# Series Convergence Tests

A series which can be written in the form
$$\sum_{n = 1}^{\infty} \frac{1}{n}$$
is called a harmonic series and diverges.
A geometric series is a series of the form
$$\sum_{n = 1}^{\infty} ar^{n-1} = a + ar + ar^2 + \cdots$$
and
$$\sum_{n =1}^{\infty} ar^{n-1} = \begin{cases} \frac{a}{1-r}, & \; |r| <1 \\ \\ \text{divergent}, & \; \text{otherwise} \end{cases}$$
A series which can be written in the form
$$\sum_{n=1}^{\infty} \frac{1}{n^p}$$
is called a $$p$$-series and
$$\sum_{n=1}^{\infty} \frac{1}{n^p} = \begin{cases} \text{convergent}, & \; \text{ if } p > 1 \\ \text{divergent}, & \; \text{ if } p \leq 1 \end{cases}$$
The Divergence Test: If $$\displaystyle \lim_{n \rightarrow \infty} a_n$$ does not exist or $$\displaystyle \lim_{n \rightarrow \infty} a_n \not = 0$$, then the series $$\displaystyle \sum_{n = 1}^{\infty} a_n$$ is divergent.
The Alternating Series Test: Given a series of the form
$$\sum (-1)^n a_n$$
with $$a_n >0$$, if

• $$\displaystyle \lim_{n \rightarrow \infty} a_n = 0$$
• $$a_n$$ is decreasing. $$(a_{n+1} \leq a_n)$$

then the series converges.

The Integral Test: Let $$f(x)$$ be a positive, continuous, decreasing function on $$[1, \infty)$$ with $$f(n) = a_n$$ for $$n \geq 1$$. Then
$$\sum_{n = 1}^{\infty} a_n \text{ and } \int_{1}^{\infty} f(x) \; dx$$
either both converge or both diverge.
The (Direct) Comparison Test: Given a series $$\sum a_n$$ with $$a_n >0$$ choose a comparison series $$\sum b_n$$ with $$b_n >0$$.

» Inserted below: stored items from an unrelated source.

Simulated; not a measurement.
{"formula": "Sn2SeBrCl", "space_group": "P2/c", "property": "band gap", "method": {"name": "HSE06, without phonons or spin–orbit coupling, but for the values that name the coupling", "program": "dft", "known_error": "In our tests on 150 semiconductors to which it gave 1 to 4 eV, HSE06 missed the measured gap by 0.3 eV on average, and was up to about 1 eV too narrow in ionic ones."}, "notes": ["The change that spin–orbit coupling makes to the gap is from HSE06 made self-consistent with it.", "Coordinates of k are in the reciprocal axes of the conventional cell."], "structure": {"cell": {"a": 7.096, "b": 6.705, "c": 7.105, "beta": 111.31}, "sites": [["Sn", "4g", 0.2524, 0.3028, 0.0671], ["Se", "2e", 0, 0.4791, 0.25], ["Br", "2f", 0.5, 0.691, 0.25], ["Cl", "2a", 0, 0, 0]], "relaxed_in": "r²SCAN+rVV10", "starting_structure": "a calculated one from the Alexandria database"}, "values": {"band_gap_eV": 1.38, "gap_type": "indirect", "valence_top_at": "Γ", "conduction_bottom_at": "zone-boundary point k = (0, 0.5, 0)", "least_direct_gap_eV": 1.63, "least_direct_gap_at": "Γ", "band_gap_with_spin_orbit_eV": 1.33, "least_direct_gap_with_spin_orbit_eV": 1.59}, "ground_state": {"method": "r²SCAN+rVV10", "program": "dft", "energy_above_hull_meV_per_atom": 100, "band_gap_eV": 1.04, "band_gap_with_spin_orbit_eV": 0.99, "magnetic_order": "none"}, "run_times": {"this_property": ["HSE06 single point with band energies, 2 runs (10 atoms): 7 s (18 k-points, bands at 1 k-point) and 18 s (48 k-points, bands at 5 k-points) on 16 vCPUs (AMD EPYC).", "HSE06+SOC single point with band energies (10 atoms, 18 k-points, bands at 1 k-point): 52 s on 16 vCPUs (AMD EPYC).", "Together these used 21 vCPU-minutes."]}}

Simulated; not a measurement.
{"formula": "Ti2NbCu2Zn2", "space_group": "C2/m", "property": "Bader charges", "method": {"name": "r²SCAN, with Bader's analysis of the density", "program": "our DFT code", "known_error": "In our tests on over 100 crystals, our DFT code's and VASP's mean charges of an element differed by 0.01 e in the median, and by about 0.3 e at most, in perchlorates, where our DFT code's match a calculation with all the electrons."}, "notes": ["A Bader charge is not an oxidation state: in a salt it's usually smaller, and in an alloy it also counts how the atoms share the space.", "Our own script averages the atoms' charges, and gives any maximum of the density on a bond between two like atoms of a non-metal or metalloid to those atoms.", "Electrons between the atoms, as in an electride, count as an atom's unless the density has a maximum there.", "The remaining notes are on the crystal's structure and ground state.", "r²SCAN can give a metal moments that are too large, or that the real one lacks, and can choose the wrong order."], "values": {"mean_charges_e": {"Ti": 1.13, "Nb": 0.28, "Cu": -0.73, "Zn": -0.54}, "mean_basin_volumes_Å3": {"Ti": 11.2, "Nb": 17.6, "Cu": 15.1, "Zn": 15.8}}, "structure": {"cell": {"a": 8.948, "b": 4.087, "c": 5.576, "beta": 92.47}, "sites": [["Ti", "4i", 0.4056, 0, 0.2874], ["Nb", "2a", 0, 0, 0], ["Cu", "4i", 0.131, 0, 0.4387], ["Zn", "4i", 0.2973, 0, 0.8209]], "relaxed_in": "r²SCAN", "starting_structure": "a calculated one from the Alexandria database"}, "ground_state": {"method": "r²SCAN", "program": "our DFT code", "energy_above_hull_meV_per_atom": 77, "magnetic_order": "antiferromagnetic"}, "run_times": {"this_property": ["Our DFT code, r²SCAN single point with Bader charges (14 atoms, 480 k-points, spin-polarised): 68 s on 16 vCPUs (AMD EPYC)."]}}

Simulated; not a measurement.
{"formula": "CoGe13Si17P", "space_group": "Pm", "property": "band gap", "method": {"name": "HSE06, without phonons or spin–orbit coupling", "program": "dft", "known_error": "In our tests HSE06 closed several narrow gaps, of up to 0.3 eV, and an optical one of 0.75 eV. A zero can also be false where the real crystal has a lower symmetry."}, "notes": ["The run keeps the crystal's symmetry, so it could miss a gap that needs orbitals or charges to order.", "The remaining notes are on the crystal's structure and ground state.", "r²SCAN puts the magnetic metals Cr, Fe and Co too low in energy beside many of their compounds, so one that has been made can seem unstable, most of all where that element is among its competing phases.", "r²SCAN can give a metal moments that are too large, or that the real one lacks, and can choose the wrong order."], "structure": {"cell": {"a": 5.504, "b": 3.891, "c": 31.073, "beta": 90.73}, "sites": [["Co", "1a", 0.0013, 0, 0], ["Ge", "1a", 0.0381, 0, 0.7572], ["Ge", "1a", 0.0312, 0, 0.5063], ["Ge", "1a", 0.0118, 0, 0.2525], ["Ge", "1a", 0.2916, 0, 0.8225], ["Ge", "1a", 0.255, 0, 0.1869], ["Ge", "1a", 0.2741, 0, 0.4409], ["Ge", "1a", 0.2921, 0, 0.693], ["Ge", "1b", 0.4866, 0.5, 0.0642], ["Ge", "1b", 0.5061, 0.5, 0.3176], ["Ge", "1b", 0.5428, 0.5, 0.9461], ["Ge", "1b", 0.5545, 0.5, 0.8204], ["Ge", "1b", 0.768, 0.5, 0.5062], ["Ge", "1b", 0.7494, 0.5, 0.2523], ["Si", "1a", -0.0073, 0, 0.1241], ["Si", "1a", 0.0112, 0, 0.3786], ["Si", "1a", 0.031, 0, 0.6305], ["Si", "1a", 0.0473, 0, 0.8863], ["Si", "1a", 0.2256, 0, 0.06], ["Si", "1a", 0.2546, 0, 0.317], ["Si", "1a", 0.2826, 0, 0.5698], ["Si", "1b", 0.5263, 0.5, 0.57], ["Si", "1b", 0.5258, 0.5, 0.4415], ["Si", "1b", 0.5066, 0.5, 0.1882], ["Si", "1b", 0.5448, 0.5, 0.6932], ["Si", "1b", 0.7873, 0.5, 0.7559], ["Si", "1b", 0.7493, 0.5, 0.1269], ["Si", "1b", 0.7689, 0.5, 0.3799], ["Si", "1b", 0.7865, 0.5, 0.6311], ["Si", "1b", 0.8026, 0.5, 0.8842], ["Si", "1b", 0.8004, 0.5, 0.0105], ["P", "1a", 0.2751, 0, 0.9484]], "relaxed_in": "r²SCAN", "starting_structure": "a calculated one from the Open Quantum Materials Database"}, "values": {"band_gap_eV": 0.0}, "ground_state": {"method": "r²SCAN", "program": "dft", "energy_above_hull_meV_per_atom": 87, "band_gap_eV": 0.0, "magnetic_order": "antiferromagnetic"}, "notes_on_the_results": {"notes": ["The valence and conduction bands overlap, by at least 0.04 eV."]}, "run_times": {"this_property": ["HSE06 single point with band energies (64 atoms, 9 k-points, bands at 3 k-points, spin-polarised): 5.9 min on 32 vCPUs (Intel Xeon).", "HSE06 single point (64 atoms, 9 k-points, spin-polarised): 3.5 min on 32 vCPUs (Intel Xeon).", "Together these used 5.0 vCPU-hours."]}}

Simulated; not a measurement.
{"formula": "HoErO2Se", "space_group": "P2_1/m", "property": "band gap", "method": {"name": "HSE06, without phonons or spin–orbit coupling", "program": "our DFT code", "known_error": "In our tests on six semiconductors with 4f electrons in the core, HSE06's gap was narrower than the measured one, mostly an edge of absorption, by 0.35 eV on average and by up to 0.6."}, "notes": ["HSE06's band edges were sought on its k-mesh, at points where the ground state's bands lie at or near their edges, and where its own levels pointed to a narrower gap. So a place that symmetry doesn't fix is usually taken from those bands, and is only rough.", "Real 4f levels can lie within the gap, and absorb light below it.", "Coordinates of k are in the reciprocal axes of the conventional cell.", "The remaining notes are on the crystal's structure and ground state.", "Ho and Er are calculated as trivalent, with their 4f electrons held in the core, so those moments and levels are left out. Their PAW files are pslibrary's, regenerated with an added f projector that was set by agreement with VASP."], "values": {"band_gap_eV": 3.79, "gap_type": "indirect", "valence_top_at": "near k = (0.27, 0, −0.22)", "conduction_bottom_at": "zone-boundary point k = (0.5, 0, 0)", "least_direct_gap_eV": 3.82, "least_direct_gap_at": "zone-boundary point k = (0.5, 0, 0)"}, "structure": {"cell": {"a": 6.376, "b": 3.953, "c": 7.473, "beta": 106.95}, "sites": [["Ho", "2e", 0.1799, 0.25, 0.4237], ["Er", "2e", 0.1764, 0.25, 0.9157], ["O", "2e", 0.9796, 0.25, 0.6232], ["O", "2e", 0.9884, 0.25, 0.1192], ["Se", "2e", 0.5456, 0.25, 0.2599]], "relaxed_in": "r²SCAN", "starting_structure": "a calculated one from the Alexandria database"}, "ground_state": {"method": "r²SCAN", "program": "our DFT code", "energy_above_hull_meV_per_atom": 1, "band_gap_eV": 3.31, "magnetic_order_without_4f_moments": "none"}, "run_times": {"this_property": ["Our DFT code, HSE06 single point with band energies (10 atoms, 45 k-points, bands at 8 k-points): 71 s on 16 vCPUs (AMD EPYC)."]}}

• If $$a_n \leq b_n$$ and $$\sum b_n$$ converges, then so does $$\sum a_n$$.
• If $$b_n \leq a_n$$ and $$\sum b_n$$ diverges, then so does $$\sum a_n$$.
The Limit Comparison Test: Given a series $$\sum a_n$$ with $$a_n >0$$ choose a comparison series $$\sum b_n$$ with $$b_n >0$$.
If
$$\lim_{n \rightarrow \infty} \frac{a_n}{b_n}$$
is a positive number then either both series converge or both diverge. Otherwise, the test is inconclusive.
A series $$\sum a_n$$ is absolutely convergent provided $$\sum |a_n|$$ converges. That is, a series converges absolutely if the same series with absolute values around the terms of the sum converges.
If a series converges absolutely, then it converges.
Ratio Test: Given $$\sum a_n$$ with $$a_n \not = 0$$ then

• If $$\displaystyle \lim_{n \rightarrow \infty} \left| \frac{a_{n+1}}{a_n}\right|<1$$, the series converges absolutely.
• If $$\displaystyle \lim_{n \rightarrow \infty} \left| \frac{a_{n+1}}{a_n}\right|>1$$, the series diverges.
• If $$\displaystyle \lim_{n \rightarrow \infty} \left| \frac{a_{n+1}}{a_n}\right|=1$$, the test is inconclusive.
Root Test: Given $$\sum a_n$$ then

• If $$\displaystyle \lim_{n \rightarrow \infty} \sqrt[n]{\left| a_n\right|}<1$$, the series converges absolutely.
• If $$\displaystyle \lim_{n \rightarrow \infty} \sqrt[n]{\left| a_n\right|}>1$$, the series diverges.
• If $$\displaystyle \lim_{n \rightarrow \infty} \sqrt[n]{\left| a_n\right|}=1$$, the test is inconclusive.